PROBLEM DESCRIPTION: According to the article on Nile Entertainment and the African rights to 'Son of the Soil', who directed the film?

[EXCERPT PROVIDED]

Nile Entertainment Picks Up African Rights to 'Son of the Soil'

Nile Entertainment Picks Up African Rights to ‘Son of the Soil’

Moses Babatope led Nile Entertainment in acquiring the African distribution rights to ‘Son of the Soil’, the upcoming action drama led by British-Nigerian actor and producer Raz Adoti.

The film, developed by British genre label Action Xtreme and shot entirely in Nigeria, tells the story of a British-Nigerian orphan and ex-soldier who returns to his ancestral homeland to bury his dead sister, only to become entangled in a dangerous web of political corruption and personal reckoning. The role marks a return to leading-man territory for Adoti, whose credits include ‘Black Hawk Down’ and ‘Amistad’, and for whom this story represents something deeply personal: a reckoning with identity, legacy, and belonging.

Directed by Chee Keong Cheung (‘Redcon-1’) and produced by Cheung, Adoti, Andreas Roald, Ioanna Karavela , and Nigerian media executive Wingonia Ikpi, ‘Son of the Soil’ blends the kinetic language of action cinema with layered themes of postcolonial trauma and cultural reclamation, using the frame of a returning son to ask bigger questions about what it means to come home and what’s left when you do.

The cast is an ensemble of cross-industry and cross-generational talent. Alongside Adoti are some of Nollywood’s most recognisable names: Patience Ozokwor, Ireti Doyle and Toyin Oshinaike as well as rising stars like Damilola Ogunsi, Sharon Rotimi, Taye Arimoro, Sunshine Rosman, Philip Asaya, and Emeka Golden Their presence grounds the film in its Nigerian roots while reinforcing its transcontinental tone. The production was supported by Nigeria’s National Film and Video Censors Board (NFVCB), whose involvement signals an unusual but welcome embrace of high-concept genre cinema as part of Nigeria’s global cultural export.

[/EXCERPT PROVIDED]
[DATA EXTRACT]

Calculations on BaSrZrSnO6 in Pmmm, orthorhombic with DFT-LDA yield a volume of 13.7 Å³/atom.
With r²SCAN, we obtain for ferroelectric LiNbO3 (-1% uniaxial strain along [11-20]) a volume of 10.5 Å³/atom. In experiments on unstrained LiNbO3 (R3c), the volume is 10.62 Å³/atom (300 K, diffraction).
With rVV10, we obtain for CdCl2-type NiCl2 a volume of 20.1 Å³/atom. In the lab, NiCl2 (R-3m) shows a volume of 20.31 Å³/atom (diffraction).
With MACE-MPA-0 (machine-learned potential), we obtain for HfSnS4 in I-4, tetragonal a volume of 32.2 Å³/atom.
With Stillinger-Weber (force field), we obtain for Zn3SSeTe in Cm a volume of 23.8 Å³/atom.
Calculations on Pb3Hf2SnO9 in Cm, monoclinic with GGA-PBEsol yield a volume of 14.0 Å³/atom.
With r²SCAN+rVV10, we obtain for GeBi4Te7 in P-3m1, trigonal a volume of 33.5 Å³/atom.
Calculations on HfVO4 in Cmmm, orthorhombic with BLYP yield a volume of 11.8 Å³/atom.
With revTPSS, we obtain for δ-AuSn a volume of 22.5 Å³/atom. Experimentally, it has a volume of 22.35 Å³/atom (diffraction).
Calculations on SnSi5C6 in C2 (at 20 GPa) with r²SCAN yield a volume of 10.3 Å³/atom.
Calculations on PrCoCd4 in Pmma, orthorhombic with GGA-PBE yield a volume of 22.2 Å³/atom.
With SevenNet-l3i5 (machine-learned potential), we obtain for HfGeO4 in I4_1/a, tetragonal a volume of 10.6 Å³/atom. Experiment gives HfGeO4 (I41/a) a volume of 10.34 Å³/atom (diffraction).
With r²SCAN, we obtain for ordered Zr0.5Ti0.5O2 in I-4m2, tetragonal (+2% biaxial strain in the (001) plane) a volume of 13.1 Å³/atom.
Calculations on CsCrSe2O6 in P63mc with PBE+U yield a volume of 18.5 Å³/atom.
With GGA-PBE, we obtain for RuCoNi2 in Cc, monoclinic (+1.2% uniaxial strain along [100]) a volume of 11.8 Å³/atom.
Calculations on ordered Al0.75In0.25N in Pm-3m, cubic with PET-OMAD-S (machine-learned potential) yield a volume of 9.6 Å³/atom.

Computed values

Crystal & Symmetry & Functional & E_form [eV per atom] & experiment \\
\hline
zinc bromide & I4₁/acd, No. 142 & r²SCAN+D4 & -1.0 & formation enthalpy = -330 kJ/mol (tetragonal) \\
tetragonal Mn2Sb & P4/nmm & BEEF-vdW, with its ensemble's spread & 0.0 & formation enthalpy = -27 kJ/mol (give or take 0.015, at 298 K, by direct synthesis calorimetry) \\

Computed values

Within r²SCAN, the LaCa5N4 (100) surface in C2/m (t_film = 22.7 Å) is found to have a mean distance to the nearest neighbour of 2.425 Å, a distance between the film's outermost nuclei of 20.27 Å and a shortest distance between two atoms of 2.368 Å.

Calculated properties

Ta6CoC3S6 [C2/m] was studied in r2SCAN, where its density of states within about 0.4 eV of the Fermi energy equals 0.275 states/eV per atom, its spin polarisation in the vicinity of the Fermi level equals -9.59 % and its largest atomic spin magnetic moment equals 1.788 μB. Cr12Co3Ru [Fm-3] was studied in PBEsol, where its density of states within about 0.4 eV of the Fermi energy equals 1.315 states/eV per atom, its spin polarisation in the vicinity of the Fermi level equals -1.26 %, its largest atomic spin magnetic moment equals 0.861 μB and its E_mix (ref. Cr3Ru and Cr3Co, both Pm-3n) equals 3.760 meV atom⁻¹. Na substituting for Sc in rock-salt ScS [Fm-3m] (1 in 16) was studied in optB88-vdW, where its density of states within about 0.4 eV of the Fermi energy equals 0.524 states/eV per atom. A neutral Sr-on-Ta antisite (site 1 of 2) in NaSr2Ta3O9 [P-3m1] (45-atom cell) was studied in LDA (remark: doubtful: the average over energy may be far from the value at the Fermi level itself, and can even change the other way), where its density of states within about 0.4 eV of the Fermi energy equals 0.136 states/eV per atom. Within TASK, MgCd3Ir4Rh4Al4 [P-43m] (remark: doubtful) is found to have a density of states within about 0.4 eV of the Fermi energy of 0.314 states/eV per atom. Within optB88-vdW, a Nb dopant on a Zr site (NbZr) in CaY2ZrP4 [P2/m] (1 in 4) is found to have a density of states within about 0.4 eV of the Fermi energy of 0.196 states/eV per atom. Within r2SCAN, TaMo2 [P4/mmm] is found to have a density of states within about 0.4 eV of the Fermi energy of 0.502 states/eV per atom. A neutral vacancy on the O sublattice (VO) in La2Y2O [P4/mmm] (30-atom cell) was studied in HSE06, where its density of states within about 0.4 eV of the Fermi energy equals 0.805 states/eV per atom. Within r2SCAN, neutral Mg on the Ag site (MgAg) in SrMgAgZn [R3m] (32-atom cell) is found to have a density of states within about 0.4 eV of the Fermi energy of 0.538 states/eV per atom. Within r²SCAN-L, neutral Ti on the Al site (TiAl) (site 1 of 2) in Ti2TaRu6Al3 [P-3m1] (36-atom cell) is found to have a density of states within about 0.4 eV of the Fermi energy of 0.608 states/eV per atom. Within r2SCAN, Ca8As5S [I-4] is found to have a density of states within about 0.4 eV of the Fermi energy of 0.471 states/eV per atom. Within PBEsol, a neutral interstitial H atom (H_i) in Y3Ir2In4 [P-6] (27-atom cell) is found to have a density of states within about 0.4 eV of the Fermi energy of 0.544 states/eV per atom. A Zn dopant on a Mg site (ZnMg) (site 1 of 2) in Mg3Pt12Ag [P4/mmm] (1 in 6) was studied in HSE12s, where its density of states within about 0.4 eV of the Fermi energy equals 0.608 states/eV per atom. A Sn dopant on an Al site (SnAl) in InAlTe3 [R3m] (1 in 7) was studied in LDA, where its density of states within about 0.4 eV of the Fermi energy equals 0.321 states/eV per atom. Within N12, a substitutional Zr atom (ZrSb) in rhombohedral antimony (1 in 54) is found to have a density of states within about 0.4 eV of the Fermi energy of 0.295 states/eV per atom. Within PBEsol, an As dopant on a Si site (AsSi) in Ge3Si [R-3] (1 in 16) is found to have a density of states within about 0.4 eV of the Fermi energy of 0.233 states/eV per atom.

[/DATA EXTRACT]

RESULT FOR THIS EXERCISE: Chee Keong Cheung